AIM OF THE EXERCISE:
A faithful copy of the whole listing is required.

THE DATA Start Marker

Computed values

When PbAl in R-3m is calculated with PBE, the ρ_calc is 7.580 g cm⁻³, the ⟨d_NN⟩ is 3.264 Å, the unit cell dimension a is 3.359 Å, the unit cell dimension c is 15.75 Å and the avg. NN distance at the Pb site (12 neighbors) is 3.311 Å.

We ran Tersoff (force field) on orthorhombic SiGe₇ in Amm2, No. 38 (uniaxial [010] strain of -1%) (remark: without LO-TO splitting) and found that its highest-frequency Γ mode without LO–TO splitting is 421 cm-1.

When orthorhombic TaScB₂ in Pmn2₁, No. 31 (uniaxially strained by +1.5% along [010], zero transverse strain) is calculated with AM05, the DOS near E_F (about ±0.2 eV) is 0.512 states/eV per atom.

When monoclinic NbTaN in Cm, No. 8 is calculated with LAK, the calculated band-gap energy is 0.00 eV.

When triclinic Zn₄SiGe₃N₈ in P1, No. 1 is calculated with B3LYP, the calculated lowest direct band-gap energy E_dir is 3.557 eV.

When monoclinic V₂NbTiTa₂C₄ in Pm, No. 6 is calculated with MACE-MPA-0 (machine-learned potential), the atomic volume is 11.9 Å^3/atom.

When hexagonal WC (fixed WN cell) is calculated with PBEsol, the ⟨d_NN⟩ is 2.183 Å and the avg. NN distance at the C site (6 neighbors) is 2.183 Å.

We ran PBEsol on a freestanding sheet of Bi₃SbTe₆ and found that its calculated lowest direct band-gap energy E_dir is 1.110 eV.

We ran PBEsol on BaSrTi2O6 in P4/mmm (-1% uniaxial strain along [001]) and found that its E_strained − E_unstrained is 1.133 meV/atom and its axial stress under uniaxial loading (tensile positive) is -2.910 GPa.

We ran MACE-MPA-0 (machine-learned potential) on tetragonal MoSiAs in P4/nmm, No. 129 (remark: without LO-TO splitting) and found that its highest-frequency Γ mode without LO–TO splitting is 349 cm-1.

When hexagonal SiO₂ in P6₂22, No. 180 (uniaxial [0001] strain of -1.5%) is calculated with non-SCC DFTB (tight binding), the atomic volume is 13.0 Å^3/atom. As measured, unstrained SiO2 (P6222) has a volume of 13.23 Å³/atom (diffraction).

When rhombohedral Zn₁₇La₂ in R3̄m, No. 166 is calculated with PBE, the unit cell dimension a is 9.139 Å, the unit cell dimension c is 13.34 Å, the ρ_calc is 7.170 g cm⁻³ and the ⟨d_NN⟩ is 2.672 Å. As measured, Zn17La2 (R-3m) has a = 9.132, c = 13.334 Å (diffraction).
Simulation summary

Compound & Symmetry & System & Functional & Result \\
\hline
γ′-Ni3Al & Pm-3m & Pb substituting for Ni, 8.33% Pb & DFT-r2SCAN & mean distance from the doped site to its 12 nearest neighbours 2.653 Å; change in volume per atom 7.474 % \\
Cd$_{2}$SPo & I-42d, #122 & (110) surface, 6.7 Å thick & optB88-vdW & ionization energy 5.2 eV \\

Computed values

With PBEsol on rescaled r²SCAN geometries, we obtain for C at a vacancy trap on the Ni sublattice of orthorhombic nickel silicide (Ni2Si) [Pnma] (the lowest of the inequivalent Ni sites, C next to 3 Ni and 3 Si, including the vacancy's formation, C taken from CH4 with release of H2, removed Ni referred to the pure element) (remark: not checked against measurements) a heat of solution without zero-point correction of 4.94 eV and a zero-point-corrected dissolution energy (zero-point term from r²SCAN) of 4.38 eV. Calculations on C trapped at a vacancy of Sc in Al3Sc [Pm-3m] (C next to 4 Al and 1 Sc, including the vacancy's formation, C taken from CH4 with release of H2, removed Sc referred to the pure element) with PBEsol on rescaled r²SCAN geometries (remark: not checked against measurements; a site further from the vacancy may bind it more) yield a heat of solution without zero-point correction of 5.04 eV and a zero-point-corrected dissolution energy (zero-point term from r²SCAN) of 4.49 eV. With PBEsol on rescaled r²SCAN geometries, we obtain for F at a vacancy trap on the N sublattice of cubic tungsten nitride (WN) [Pm-3m] (F next to 4 W and 8 N, including the vacancy's formation, F taken from HF with release of H2, removed N referred to the pure element) (remark: not checked against measurements) a heat of solution without zero-point correction of 1.88 eV and a zero-point-corrected dissolution energy (zero-point term from r²SCAN) of 1.83 eV. Calculations on a substitutional palladium impurity at the silicon site in orthorhombic titanium silicide (TiSi2) [Fddd] with optB86b-vdW on r²SCAN geometries (remark: not checked against measurements) yield a solution energy of Pd relative to bulk Pd and bulk Si of 1.08 eV.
Within rev-vdW-DF2, loss of one F atom from adsorbed AlF2 to the surface, forming AlF* and F*, on Al-terminated Al3Ti(110) is found to have a Al-F distance in the transition state (breaking bond) of 2.51 Å, a magnitude of the transition state's imaginary frequency (rigid slab) of 109 cm-1, a net Bader charge on the adsorbate in the transition state of -1.07 e and a zero-point correction to the forward barrier of -0.03 eV.
the reaction Al(CH3)F2* → Al(CH3)F* + F* on Mo(321) was studied in rev-vdW-DF2, where its Al-F distance in the transition state (breaking bond) equals 2.64 Å, its magnitude of the transition state's imaginary frequency (rigid slab) equals 100 cm-1, its net Bader charge on the adsorbate in the transition state equals -0.56 e and its zero-point correction to the forward barrier equals -0.02 eV.
Within rev-vdW-DF2, the reaction AlH2F* → AlH2* + F* on Al-terminated γ-TiAl(110) is found to have a Al-F distance in the transition state (breaking bond) of 2.48 Å, a magnitude of the transition state's imaginary frequency (rigid slab) of 81 cm-1, a net Bader charge on the adsorbate in the transition state of -1.38 e and a zero-point correction to the forward barrier of -0.06 eV.
the reaction Al(N(CH3)2)3F* → Al(N(CH3)2)3* + F* on Al-terminated Al3Ta(110) was studied in rev-vdW-DF2, where its Al-F distance in the transition state (breaking bond) equals 2.27 Å, its magnitude of the transition state's imaginary frequency (rigid slab) equals 79 cm-1, its net Bader charge on the adsorbate in the transition state equals -1.50 e and its zero-point correction to the forward barrier equals -0.08 eV.
the reaction AlHF2* → AlHF* + F* on Al/Rh-terminated RhAl(110) was studied in rev-vdW-DF2, where its Al-F distance in the transition state (breaking bond) equals 3.05 Å, its magnitude of the transition state's imaginary frequency (rigid slab) equals 48 cm-1, its net Bader charge on the adsorbate in the transition state equals -0.08 e and its zero-point correction to the forward barrier equals -0.04 eV.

THE DATA End Marker

EXERCISE RESULT:
Computed values

When PbAl in R-3m is calculated with PBE, the ρ_calc is 7.580 g cm⁻³, the ⟨d_NN⟩ is 3.264 Å, the unit cell dimension a is 3.359 Å, the unit cell dimension c is 15.75 Å and the avg. NN distance at the Pb site (12 neighbors) is 3.311 Å.

We ran Tersoff (force field) on orthorhombic SiGe₇ in Amm2, No. 38 (uniaxial [010] strain of -1%) (remark: without LO-TO splitting) and found that its highest-frequency Γ mode without LO–TO splitting is 421 cm-1.

When orthorhombic TaScB₂ in Pmn2₁, No. 31 (uniaxially strained by +1.5% along [010], zero transverse strain) is calculated with AM05, the DOS near E_F (about ±0.2 eV) is 0.512 states/eV per atom.

When monoclinic NbTaN in Cm, No. 8 is calculated with LAK, the calculated band-gap energy is 0.00 eV.

When triclinic Zn₄SiGe₃N₈ in P1, No. 1 is calculated with B3LYP, the calculated lowest direct band-gap energy E_dir is 3.557 eV.

When monoclinic V₂NbTiTa₂C₄ in Pm, No. 6 is calculated with MACE-MPA-0 (machine-learned potential), the atomic volume is 11.9 Å^3/atom.

When hexagonal WC (fixed WN cell) is calculated with PBEsol, the ⟨d_NN⟩ is 2.183 Å and the avg. NN distance at the C site (6 neighbors) is 2.183 Å.

We ran PBEsol on a freestanding sheet of Bi₃SbTe₆ and found that its calculated lowest direct band-gap energy E_dir is 1.110 eV.

We ran PBEsol on BaSrTi2O6 in P4/mmm (-1% uniaxial strain along [001]) and found that its E_strained − E_unstrained is 1.133 meV/atom and its axial stress under uniaxial loading (tensile positive) is -2.910 GPa.

We ran MACE-MPA-0 (machine-learned potential) on tetragonal MoSiAs in P4/nmm, No. 129 (remark: without LO-TO splitting) and found that its highest-frequency Γ mode without LO–TO splitting is 349 cm-1.

When hexagonal SiO₂ in P6₂22, No. 180 (uniaxial [0001] strain of -1.5%) is calculated with non-SCC DFTB (tight binding), the atomic volume is 13.0 Å^3/atom. As measured, unstrained SiO2 (P6222) has a volume of 13.23 Å³/atom (diffraction).

When rhombohedral Zn₁₇La₂ in R3̄m, No. 166 is calculated with PBE, the unit cell dimension a is 9.139 Å, the unit cell dimension c is 13.34 Å, the ρ_calc is 7.170 g cm⁻³ and the ⟨d_NN⟩ is 2.672 Å. As measured, Zn17La2 (R-3m) has a = 9.132, c = 13.334 Å (diffraction).
Simulation summary

Compound & Symmetry & System & Functional & Result \\
\hline
γ′-Ni3Al & Pm-3m & Pb substituting for Ni, 8.33% Pb & DFT-r2SCAN & mean distance from the doped site to its 12 nearest neighbours 2.653 Å; change in volume per atom 7.474 % \\
Cd$_{2}$SPo & I-42d, #122 & (110) surface, 6.7 Å thick & optB88-vdW & ionization energy 5.2 eV \\

Computed values

With PBEsol on rescaled r²SCAN geometries, we obtain for C at a vacancy trap on the Ni sublattice of orthorhombic nickel silicide (Ni2Si) [Pnma] (the lowest of the inequivalent Ni sites, C next to 3 Ni and 3 Si, including the vacancy's formation, C taken from CH4 with release of H2, removed Ni referred to the pure element) (remark: not checked against measurements) a heat of solution without zero-point correction of 4.94 eV and a zero-point-corrected dissolution energy (zero-point term from r²SCAN) of 4.38 eV. Calculations on C trapped at a vacancy of Sc in Al3Sc [Pm-3m] (C next to 4 Al and 1 Sc, including the vacancy's formation, C taken from CH4 with release of H2, removed Sc referred to the pure element) with PBEsol on rescaled r²SCAN geometries (remark: not checked against measurements; a site further from the vacancy may bind it more) yield a heat of solution without zero-point correction of 5.04 eV and a zero-point-corrected dissolution energy (zero-point term from r²SCAN) of 4.49 eV. With PBEsol on rescaled r²SCAN geometries, we obtain for F at a vacancy trap on the N sublattice of cubic tungsten nitride (WN) [Pm-3m] (F next to 4 W and 8 N, including the vacancy's formation, F taken from HF with release of H2, removed N referred to the pure element) (remark: not checked against measurements) a heat of solution without zero-point correction of 1.88 eV and a zero-point-corrected dissolution energy (zero-point term from r²SCAN) of 1.83 eV. Calculations on a substitutional palladium impurity at the silicon site in orthorhombic titanium silicide (TiSi2) [Fddd] with optB86b-vdW on r²SCAN geometries (remark: not checked against measurements) yield a solution energy of Pd relative to bulk Pd and bulk Si of 1.08 eV.
Within rev-vdW-DF2, loss of one F atom from adsorbed AlF2 to the surface, forming AlF* and F*, on Al-terminated Al3Ti(110) is found to have a Al-F distance in the transition state (breaking bond) of 2.51 Å, a magnitude of the transition state's imaginary frequency (rigid slab) of 109 cm-1, a net Bader charge on the adsorbate in the transition state of -1.07 e and a zero-point correction to the forward barrier of -0.03 eV.
the reaction Al(CH3)F2* → Al(CH3)F* + F* on Mo(321) was studied in rev-vdW-DF2, where its Al-F distance in the transition state (breaking bond) equals 2.64 Å, its magnitude of the transition state's imaginary frequency (rigid slab) equals 100 cm-1, its net Bader charge on the adsorbate in the transition state equals -0.56 e and its zero-point correction to the forward barrier equals -0.02 eV.
Within rev-vdW-DF2, the reaction AlH2F* → AlH2* + F* on Al-terminated γ-TiAl(110) is found to have a Al-F distance in the transition state (breaking bond) of 2.48 Å, a magnitude of the transition state's imaginary frequency (rigid slab) of 81 cm-1, a net Bader charge on the adsorbate in the transition state of -1.38 e and a zero-point correction to the forward barrier of -0.06 eV.
the reaction Al(N(CH3)2)3F* → Al(N(CH3)2)3* + F* on Al-terminated Al3Ta(110) was studied in rev-vdW-DF2, where its Al-F distance in the transition state (breaking bond) equals 2.27 Å, its magnitude of the transition state's imaginary frequency (rigid slab) equals 79 cm-1, its net Bader charge on the adsorbate in the transition state equals -1.50 e and its zero-point correction to the forward barrier equals -0.08 eV.
the reaction AlHF2* → AlHF* + F* on Al/Rh-terminated RhAl(110) was studied in rev-vdW-DF2, where its Al-F distance in the transition state (breaking bond) equals 3.05 Å, its magnitude of the transition state's imaginary frequency (rigid slab) equals 48 cm-1, its net Bader charge on the adsorbate in the transition state equals -0.08 e and its zero-point correction to the forward barrier equals -0.04 eV.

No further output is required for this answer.